Supporting trusted seed nodes configuration.

Issues Fixed

Fixes Embed Trusted Default Seed Nodes into src/config.ts for bootstrapping the P2P network #269
Does not address Propagate networking connection error handling into NodeConnection error handling #224

Tasks

Refactor nodes domain:
- - Refactor all notions of broker into seed nodes
- - Remove separation of brokerNodeConnections - the seed nodes should be treated as regular nodes, that get added to the NodeGraph (Kademlia system)
- - Change NodeAddress.ip to NodeAddress.host
DNS resolution
- - resolveHost function to resolve a hostname into an IP address (Host type)
- - figure out where resolveHost calls are required, and add them in
Support various seed node sources:
- - Resolve all 3 sources to a common object type (NodeMapping: NodeId -> NodeAddress - i.e. NodeBucket without the lastUpdated field)
- CLI arguments
  - - Parser for nodeId@host:port structure
  - ~~resolve issue with variadic options and argParser Using Option.parseArgs with variadic and default options tj/commander.js#1641~~ no longer a problem - see Embed Trusted Default Seed Nodes into src/config.ts for bootstrapping the P2P network #269 (comment)
- Environment variable PK_SEED_NODES
  - - Parser for semicolon separated structure
  - - Figure out if possible to use commander's .env with this parsing logic (instead of just a straight read from environment)
- src/config.ts
  - - Parser for config.ts POJO structure
- verification:
  - - single CLI argument
  - - multiple CLI arguments
  - - single in PK_SEED_NODES environment variable (and takes precedence over src/config.ts)
  - - multiple in PK_SEED_NODES environment variable (and takes precedence over src/config.ts)
  - - single in src/config.ts
  - - multiple in src/config.ts
  - - combination of CLI, environment, src/config.ts - should only take CLI arguments
  - - combination of CLI, environment, src/config.ts with <seed-nodes> flag - should take CLI arguments as well as src/config.ts
- tests:
  - - combination of CLI, environment, src/config.ts - should only take CLI arguments
  - - combination of environment, src/config.ts and <seed-nodes> flag - should take all

~~4. Resolve propagation of NodeConnection errors (from networking domain) - see #224~~ - will now be handled in #225

Final checklist

joshuakarp · 2021-11-11T04:11:01Z

This PR has been branched from PR #283. Ideally merging order should then be: Gitlab MR -> #283 -> this PR

joshuakarp · 2021-11-11T04:12:14Z

In the process of refactoring nodes, when thinking about on NodeGraph.start and how it will potentially re-add existing broker nodes into the Kademlia system, I discovered a small error when updating a node in a full bucket.
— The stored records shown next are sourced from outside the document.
Surrogate-model predictions

formula	method	remark	interfacial work of separation [J/m^2]
hexagonal Nb₃S₄ (10-10)/L10 MnPt (110) interface	ML-r²SCAN+rVV10	-	1.8
CsCl-type TmTl (111)/rhombohedral Bi₂GeTe₄ (0001) interface	ML-r²SCAN+rVV10	this method failed a lab check: work of separation	1.8
orthorhombic ScGe (010)/cubic RuAl (100) interface	ML-r²SCAN+rVV10	-	4.2
hexagonal Mo₂GaC (10-12)/zircon-type ZrSiO₄ (110) interface	ML-r²SCAN+rVV10	this method failed a lab check: work of separation	1
MoSi2-type TaNi₂ (001)/orthorhombic W₂C (111) interface	ML-r²SCAN+rVV10	-	4.9
C40 NbGe₂ (10-10)/α-MoGe₂ (001) interface	ML-r²SCAN+rVV10	-	3.1
hexagonal Ti₂InN (0001)/hexagonal ZnO (10-10) interface	ML-r²SCAN+rVV10	this method failed a lab check: work of separation	3.3
perovskite KMgH₃ (100)/cubic ZnGa₂O₄ (110) interface	ML-r²SCAN+rVV10	-	0.9
hexagonal AuSn (10-10)/rhombohedral PtTe (0001) interface	ML-r²SCAN+rVV10	-	0.7
fcc Pt (110)/cubic Ca₃SnO (110) interface	ML-r²SCAN+rVV10	this method failed a lab check: work of separation	3
P4/mmm CuAu(101) on P63mc BeO(11-20)	ML-r²SCAN+rVV10	this method failed a lab check: work of separation	0.7
Ce(111) on Nb2C(01−12) (anti-CdI2 structure)	ML-r²SCAN+rVV10	this method has passed no lab check, and failed one on pairs that react	2.9
cubic HfRu (100)/tetragonal ZnF₂ (110) interface	ML-r²SCAN+rVV10	this method failed a lab check: work of separation	2.9
TaN (10-10) (P-6m2)/rhombohedral CuFeO₂ (01-12) interface	ML-r²SCAN+rVV10	this method failed a lab check: work of separation	2.4
hexagonal Nb₂AlC (0001)/SiC (111)B (F-43m) interface	ML-r²SCAN+rVV10	this method failed a lab check: work of separation	5.9
fergusonite GdNbO₄ (110)/orthorhombic TlI (001) interface	ML-r²SCAN+rVV10	-	0.5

When a new node is added to a full bucket, the expectation is that the least active node is removed from the bucket, in favour of this new node. However, there was an odd error that I was encountering where the most recently added node was the one being removed on a full bucket. For some reason, the date comparison in:

      const leastActive = bucketEntries.reduce((prev, curr) => {
        return prev[1].lastUpdated < curr[1].lastUpdated ? prev : curr;
      });

was saying that 2021-11-11T03:42:22.700Z was not earlier than (<) 2021-11-11T03:42:22.791Z, as per the following:

    prev {
      address: { ip: '1.1.1.1', port: 1 },
      lastUpdated: '2021-11-11T03:42:22.700Z'
    } curr {
      address: { ip: '0.0.0.1', port: 1234 },
      lastUpdated: 2021-11-11T03:42:22.791Z
    }
	
	// prev[1].lastUpdated < curr[1].lastUpdated = false
	// prev[1].lastUpdated = 2021-11-11T03:42:22.700Z 
	// curr[1].lastUpdated = 2021-11-11T03:42:22.791Z

What I realised was that it was actually doing a string comparison, and not a Date comparison. Note the lack of ' around curr.lastUpdated - this is because it's a Date object, whereas prev.lastUpdated is a string. This was because the string date was the date being acquired from the database, whereas the Date date was being added to the bucket locally, and hadn't been retrieved from the database.

Therefore, an easy fix:

      const leastActive = bucketEntries.reduce((prev, curr) => {
        return new Date(prev[1].lastUpdated) < new Date(curr[1].lastUpdated) ? prev : curr;
      });

I've also added a test for this scenario in 747a009

joshuakarp · 2021-11-11T06:07:43Z

To provide support for both hostnames and IP addresses in our Kademlia system, I'm hoping to make to make this as simple as possible by simply extending the NodeAddress type:

type NodeAddress = {
  ip: Host;
  port: Port;
};

to the following:

type NodeAddress = {
  host: IPAddress | Hostname;
  port: Port;
};

where both IPAddress and Hostname are both opaque strings. Then, to determine whether we need to resolve the host to an IP address, we simply do a typeof on the host field.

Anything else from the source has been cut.